Broadly at the same time, in 2008, Polish zloty (hereinafter PLN) hit its high against Swiss Franc (hereinafter CHF). Mortgage loans denominated in CHF were extremely popular in that time, as the housing boom was at its climax, and CHF gave the opportunity to have lower debt service costs, thanks to gradual decline of CHF/PLN exchange rate and lower interest rates in CHF. Then came the turmoil on financial markets and PLN plummeted against currencies of highly-developed countries, deemed to be safe havens. In early 2009 the trend again turned back and zloty’s value in other currencies was back increasing. 2011 saw Greek crisis and printing money in the United States, so EUR and USD began to be regarded as riskier assets, while CHF still enjoyed the status of safe haven and kept strengthening against other, also major, currencies. In July 2008 CHF/PLN rate was at its ever-time lows at around 2.00, in June 2011 it climbed near 3.40. This translates into financial standing of homeowners who have taken out loans in CHF in 2007 or first eight months of 2008 when CHF/PLN rate ranging from 2.00 to 2.50, and who now are facing a problem of mounting debts. Currently many of them have so-called negative equity (what’s the Polish for negative equity?), what means their outstanding debt is higher than the market value of their property, but this is not yet the biggest problem, since as long as they settle their monthly payments in time, banks do not raise any alerts. The bigger problem is posed by rising debt service costs. Monthly instalments, as loans, are also denominated in CHF and then converted into PLN. If a debtor’s rate is 500 CHF, holding everything else unchanged, when CHF/PLN exchange rate was 2.20, a monthly payment was 1,100 PLN. When the rate soared to 3.40, the instalment soared to 1,700 PLN. Makes a difference, doesn’t it. When loan repayments make up a small portion of a borrower’s income, a borrower stays afloat, but if a borrower could only make ends meet when CHF/PLN stood below 2.50 PLN, a borrower is distressed.

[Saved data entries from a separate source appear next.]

We ran r²SCAN+rVV10 on InSiTe3 [R-3] and found that its ΔEf is -0.30 eV per atom.

We ran r²SCAN+rVV10 on Y2C3Sb [Cm] and found that its volume is 18.2 Å³ per atom.

We ran r2SCAN on Ag2Cd [Cmcm] (no spin) and found that its ΔEf is -0.06 eV per atom.

We ran r2SCAN on CrRu4Ga2Al [R-3m] and found that its shear modulus is 108 GPa and its modulus of elasticity in tension is 278 GPa.

When WP2Se7 [R-3m] is calculated with r²SCAN+rVV10, the D_calc is 5.91 g/cm3, the formation energy with respect to competing phases is 289 meV/atom, the cohesive energy (E_coh) is 3.37 eV per atom and the total density of states (TDOS) at EF is 0.37 per eV per atom.

When K4NaBi11Fe12O38 [I-4m2] is calculated with r²SCAN+rVV10, the net magnetization is 0.00 μB/atom.

We ran r2SCAN on Li7Nb12O24 [P-1] and found that its bulk modulus K is 124 GPa.

When K2AuBi [Cmcm] is calculated with r²SCAN+rVV10, the ΔEf is -0.49 eV per atom.

When Ti2RuSi [Pmmn] is calculated with r2SCAN, the calculated Eg is 0.00 eV.

When CuB2O4 [C2/c] is calculated with r²SCAN+U, the volume is 7.8 Å³ per atom. Measurements on CuB2O4 (I-42d) find a volume of 8.90 Å³/atom (diffraction).

We ran r2SCAN on BiGaO3 [R3c] and found that its shear modulus is 39 GPa and its modulus of elasticity in tension is 106 GPa.

When MoN2 (molybdenum dinitride) [R3m] is calculated with r2SCAN, the ΔEf is 0.37 eV per atom.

Simulation summary

formula	space group	method	result
BaFe2O3(OH)2·9H2O	P-1	r²SCAN+rVV10	shear modulus 11 GPa; Young's modulus 29 GPa
In2GeTe4	I-4	r²SCAN+rVV10	volume 36.1 Å³/atom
Calculated properties

Formula & Method & Remark & log10(k$_{f}$/s⁻¹) at 200 °C, per site at unit coverages & log10(k$_{f}$/s⁻¹) at 300 °C, per site at unit coverages & log10(k$_{f}$/s⁻¹) at 400 °C, per site at unit coverages & Common logarithm of the rate constant of the back reaction in s⁻¹ per site, at 300 °C and unit coverages \\
\hline
reaction Ru(EtCp)2* + O* → Ru(cyclo[C(CH2CH2)CHCHCHCH])(EtCp)* + OH* on Ru(10-11) & harmonic transition-state theory on optB88-vdW//rev-vdW-DF2 & the same calculation in rev-vdW-DF2 missed its lab check on barriers & -3.8 & -1.0 & 0.9 & -16.7 \\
First-principles data

compound	system	method	remark	mean bond distance around Sr [Å]	minimum Sr bond distance d_min [Å]	Sr effective coordination number	largest strontium shift from the ideal position [Å]	mean bond distance around Ti [Å]	minimum Ti bond distance d_min [Å]
vacancy-containing SrTiO3 perovskite (1 Ti-site and 2 O-site vacancies in 4 formula units)	most stable of the configurations tested, unstressed, P1 space group	r²SCAN+rVV10	not checked against measurements	2.665	2.405	8.2	0.29	1.893	1.726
At the r²SCAN+D3(BJ)-ATM level, InAl3O6 (space group R-3) shows an electron band mass of 0.40 mₑ.
At the GFN1-xTB (tight binding) level, SnSi7C8 (space group Cm) (+3% shear strain between [001] and [010]) shows an electron band mass of 0.57 mₑ.
According to DFT-LDA, CaSnCl4 (space group P4/nmm, No. 129) (at p = 4 GPa) has an electron band mass of 0.49 mₑ.
At the r²SCAN level, Zr3TiO8 (space group Pmmm, No. 47) (remark: doubtful) shows an electron band mass of 1.80 mₑ.
At the GGA-PBEsol level, SrC2N2S2 (space group C2/c, No. 15) ((001) in-plane biaxial strain of -3%) (remark: doubtful) shows an electron band mass of 1.36 mₑ.
According to DFT-LDA, La2LuScO6 (space group P-6m2, No. 187) has an electron band mass of 0.98 mₑ.
At the GGA-PBE level, Sc2O2Se (space group I4/mmm) shows an electron band mass of 2.94 mₑ.
According to DFT-LDA, MgPbO2 (space group P4mm, No. 99) has an electron band mass of 0.37 mₑ.
At the vdW-DF level, Rb2AgAsO4 (space group P21/m, No. 11) shows an electron band mass of 0.41 mₑ.
According to WC, Sr2HfZrO6 (space group P4/mmm) has an electron band mass of 0.47 mₑ.
According to GGA-PBE, orthorhombic tridymite (SiO2) (space group C2221, No. 20) (+3% (100) biaxial strain, out-of-plane dimension fixed) has an electron band mass of 0.57 mₑ. Measurements on SiO2 (amorphous) find an electron mass of 0.5 m_e (film, tunnelling effective mass, thermally grown thin oxide, Fowler-Nordheim tunnelling).
At the GLLB-SC level, berlinite (AlPO4) (space group P3121, No. 152) shows an electron band mass of 0.55 mₑ.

DFT results

According to DFT-HSE06, orthorhombic GeSi5 (No. 21) ((001) biaxial strain, ε∥ = +3%, ε⊥ = 0) has a mean NN distance of 2.408 Å, a distance from germanium to the closest atom in its first coordination shell of 2.439 Å and a maximum first-shell Ge–neighbour separation r_max of 2.441 Å.

According to DFT-r2SCAN, rhombohedral Ru3Ir2Co2 (No. 166) has an E_f of 0.13 eV atom⁻¹.

At the DFT-r2SCAN level, rhombohedral TaNb6Co6 (No. 166) shows an E_f of -0.11 eV atom⁻¹.

According to r²SCAN+D3(BJ), orthorhombic SrLi4P2 (No. 65) (remark: doubtful) has a lattice parameter b of 14.87 Å.

According to DFT-r2SCAN, Cs3ReO4 (I-42m) has a theoretical minimum direct energy gap of 2.344 eV.

At the DFT-PBEsol level, orthorhombic FePdNi3 (No. 63) shows a DOS near EF (about ±0.2 eV) of 0.933 states/eV per atom, a DOS spin polarization near EF of -65.43 % and a maximum local spin moment of 2.893 Bohr magnetons.

According to PBEsol+U, Rb3NiO2 (P42/mnm) (no spin) (remark: doubtful: it includes the strain energy of another functional's geometry) has an energy with respect to the ferromagnetically initialized state of 1376 meV per Ni atom.

At the DFT-HSE06 level, Ba3Sn2GeF18 (R32) shows a theoretical minimum direct energy gap of 7.949 eV and a median energy of optical excitations of 16.45 eV.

Calculated properties

the W-Fe-Co-Cu compound WFeCo3Cu3 (P-4m2) was studied in GGA-PBE, where its magnetic moment equals 0.54 Bohr magnetons per atom.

Computed values

Pt(111), with a quarter layer of O in fcc hollows (2×2), etch step *Pt + *OH + HF(g) → *Pt-F + H2O(g) (HF turning OH into H2O; once the site has reacted with 1 HF), 1.07 nm² cell by r2SCAN+rVV10 (remark: its electronic state is in doubt) -> Pt-F separation at the saddle point (bond formed in the reaction) 2.39 Å, O-H separation at the saddle point (bond formed in the reaction) 1.41 Å, interatomic F-H distance in the activated complex (bond cleaved by the reaction) 1.00 Å, O-Pt interatomic distance at the saddle point, shorter of two bonds the reaction breaks 2.04 Å, r‡(O-Pt), longer of two cleaved bonds 2.52 Å, lower bound on the magnitude of the transition-state imaginary frequency 145 cm⁻¹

The parliamentary election is coming and politicians search for various ways of “buying” votes. Election year is usually a period when politicians from ruling parties are more eager to give away gifts and those staying as opposition have inclinations to come up with promises of gifts they will give away if they win. Some of the Polish politicians have taken a leaf out of Hungarian book and put forward to freeze the CHF/PLN rate at 2.75 for the borrowers who have taken out mortgage loans in CHF at rates lower than 2.75. The difference between the market rate and 2.75 would be paid by the state. But who is “the state”??? Yes, my reader, it’s you, it’s me, it’s every person and every company that pays taxes in Poland. And this ridiculous idea is just another bail-out. Someone has taken a loan in a foreign currency and exposed themselves to a currency risk – cool, now they have to face the music. The scenario in which CHF/PLN goes up by at least 50% should have been taken into account when the decision to take the loan was made! And banks should have prepared sensitivity analyses, but as far as I know the recommendation of Polish Financial Supervision Authority that curbed lending in foreign currencies came into force some two years too late…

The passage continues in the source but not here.